It is widely known that Australia is a dangerous continent in terms of many dangerous creatures living there, such as snakes, spiders, sharks or crocodiles.
Do you know how many people have died from snakes, spiders, sharks or crocodiles, blue ringed octopus, stonefish, cone snails or jellyfish? Read the list below (source: bobinoz.com) and find out.
- Snakes: With 41 recorded deaths between 1980 and 2009, snake deaths in Australia average out at less than two per year.
- Spiders: Nobody in Australia has died from a spider bite since 1979 after the successful introduction of antivenom for all native species.
- Sharks*: Accounted for 25 deaths between 2000 and (March) 2012 in Australia, about 2 a year.
- Crocodiles: Historically, crocodiles account for less than one death per year here in Australia, although that is increasing slightly as the crocodile population rises following the ban on crocodile hunting in 1971.

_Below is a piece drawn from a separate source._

Computed values

BLYP gives the Ti2TaNbC3 (11-20) surface (space group No. 160) (7.7 Å thick film) (remark: doubtful: it includes the strain energy of another functional's geometry) a γ_surf of 2.71 J/m².
PET-OMat-S+D3(BJ) (machine-learned potential) predicts that Ca3MgF8 (space group No. 71) has a mixing energy relative to MgF2 and CaF2 in the P42/mnm structure of 22.02 meV atom⁻¹.
GGA-PBEsol gives Sn3CdTe4 (space group No. 65) a mean density of states in a window of roughly ±0.4 eV centred on E_F of 0.233 states/eV per atom, a polycrystalline shear modulus in the Voigt-Reuss-Hill approximation of 22.41 GPa, an E_Hill of 58.42 GPa, a Poisson's ratio (Hill) of 0.304, an isotropic aggregate V_P of 3.414 km/s and a S-wave velocity of the polycrystalline material of 1.813 km/s.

- Blue Ringed Octopus: Just 3 recorded deaths in the last century.
- Stonefish: One unconfirmed death by stonefish in 1915.

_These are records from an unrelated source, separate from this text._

DFT results

When TlHF2 (R-3m) is calculated with N12, the bulk modulus is 22 GPa.
We ran LAK on B7N2P5 (I-4m2) and found that its hole effective mass m_h* harmonically averaged over directions is 0.309 m_e.
We ran PET-OMAD-S (machine-learned potential) on C54 RuAl2 ((001) biaxial strain, ε = -2%) and found that its total energy per atom referenced to zero strain is 12.24 meV atom⁻¹ and its average in-plane stress (tensile positive) is -7.460 GPa.
When Ru3RhCo6 (P3m1) is calculated with r²SCAN, the mean density of states in a window of roughly ±0.2 eV centred on E_F is 0.936 states/eV per atom, the spin polarisation of the electronic states near the Fermi level is -19.18 % and the maximum spin magnetic moment on a single atom is 2.018 μ_B.
We ran DFT-LDA on AsSI (P-1) (remark: doubtful) and found that its average volume per atom is 26.6 A^3/atom.
We ran r2SCAN-L on Mg2CuScS4 (I-42m) and found that its average volume per atom is 21.6 A^3/atom.
When ScRuZn5 (P4/mmm) (+2.4% biaxial strain in the (001) plane) is calculated with MS-PBEl (remark: doubtful: the differences between the cells may be largely numerical noise or rounding), the average volume per atom is 17.2 A^3/atom.
We ran HSE03 on Al2GaP2As (I4mm) ((110) biaxial strain, ε = +1%) and found that its calculated band-gap energy is 0.00 eV.
We ran GGA-PBEsol on Nb6GaSn (Pm-3) and found that its average volume per atom is 17.4 A^3/atom.
When Ba2Bi2O7 (C2/m) is calculated with r²SCAN, the formation energy from the elements is -1.68 eV/atom.
We ran r²SCAN on Y2O2Te (I4/mmm) ((110) biaxial strain, ε_∥ = +2%, ε_⊥ = 0) and found that its nearest-neighbor distance averaged over all atoms is 2.501 Å, its minimum first-shell coordination distance d_min of Y is 2.256 Å and its distance from yttrium to the furthest atom in its first coordination sphere is 2.256 Å.
We ran r²SCAN on Cs2ScAlF4Cl4 (I4/mmm) and found that its average volume per atom is 22.4 A^3/atom.
When CaNi2AlIn (I-4m2) is calculated with r²SCAN, the average volume per atom is 18.2 A^3/atom.
When Zr3Ir2Cu (Cmmm) is calculated with r²SCAN, the mean density of states in a window of roughly ±0.2 eV centred on E_F is 0.581 states/eV per atom.
When MgSbTe2Cl (C2/m) is calculated with r²SCAN, the D_calc is 4.650 g/cm³, the nearest-neighbor distance averaged over all atoms is 2.779 Å, the unit-cell edge length a is 14.43 Å, the unit cell dimension b is 4.077 Å, the lattice constant c is 10.67 Å and the β (conventional cell) is 96.12 °.
When Hf2VS6 (R-3) ((0001) biaxial strain, ε = +3%) is calculated with HSE06+D3(BJ) (remark: doubtful: the run may have ended in a false, metastable or unconverged electronic or spin state), the net magnetic moment μ is 0.13 Bohr magnetons per atom.
We ran DFT-LDA on MnN2Se2 (C2/m) (magnetic ordering: 120° spiral) and found that its net magnetic moment μ is 0.00 Bohr magnetons per atom.
Measurements on MoNi3 (Pmmn) find a volume of 11.90 Å³/atom (diffraction). We ran r²SCAN on MoNi3 (P6_3/mmc) and found that its average volume per atom is 11.6 A^3/atom.
We ran HSE12s on Cu7Au2 (P-31m) and found that its mean density of states in a window of roughly ±0.2 eV centred on E_F is 0.195 states/eV per atom.
We ran WC on ordered Hf0.25Ti0.75Ge (Pmmm) and found that its mean density of states in a window of roughly ±0.2 eV centred on E_F is 0.527 states/eV per atom.
When Gd2CuO4 (I4/mmm) is calculated with GGA-PBEsol, the formation energy from the elements is -2.75 eV/atom.
When quaternary Heusler CrFeCoGe (F-43m) is calculated with SCAN+rVV10 (remark: doubtful: the cells may be in different spin or electronic states, so their differences needn't come from the stated change), the mean density of states in a window of roughly ±0.2 eV centred on E_F is 0.521 states/eV per atom, the mean Fermi velocity ⟨v_F⟩ is 1.886 10⁵ m/s, the spin polarisation of the electronic states near the Fermi level is 98.63 % and the maximum spin magnetic moment on a single atom is 2.118 μ_B.
When Pt7Pd (Fm-3m) (at 6 gigapascals) is calculated with optB86b-vdW, the average volume per atom is 15.0 A^3/atom.
When Ti4CN (Cmmm) is calculated with HSE, the calculated band-gap energy is 0.00 eV.
We ran HSE03+SOC on Au3Ni4In2 (C2/m) and found that its calculated band-gap energy is 0.00 eV.
When CuO (P6_3mc) is calculated with PBEsol+DMFT, the largest paramagnetic-state d-shell local moment at long times is 0.936 μ_B and the largest instantaneous d-electron local moment is 0.973 μ_B.
When Ca2AuCu4As3 (P-4m2) ((001) biaxial strain, ε = -1.2%) is calculated with v2-sregTM, the calculated band-gap energy is 0.00 eV.
We ran HSEsol on D019 WCo3 (P63/mmc) (-2.4% biaxial strain in the (0001) plane) and found that its net magnetic moment μ is 0.62 Bohr magnetons per atom.
We ran WC on Hf2MoCd (P4/mmm) and found that its mean density of states in a window of roughly ±0.2 eV centred on E_F is 0.757 states/eV per atom and its mean Fermi velocity ⟨v_F⟩ is 3.760 10⁵ m/s.
We ran GGA-PBEsol on MnFe9CoPt (I4/mmm) (I4/mmm chemical order, 100% hetero-pairs) and found that its calculated band-gap energy is 0.00 eV.
We ran vdW-DF-cx on Cs2TiF2Br4 (C2/m) and found that its average volume per atom is 30.6 A^3/atom.
When CmPt2 (Fd-3m) (at 12 gigapascals) is calculated with r²SCAN, the mean density of states in a window of roughly ±0.2 eV centred on E_F is 0.364 states/eV per atom, the spin polarisation of the electronic states near the Fermi level is 18.66 % and the maximum spin magnetic moment on a single atom is 6.835 μ_B.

- Cone Snails: no recorded deaths from cone snails in Australia whatsoever.
- Killer Jellyfish: Jellyfish account for (at time of writing) 66 deaths since records began in 1883. The box jellyfish was responsible for 64 deaths, and the Irukandji the other two. It sounds a lot, but still less than one death per year, more like just half a death per year.
* Updated 5.4.12. with latest shark death figures.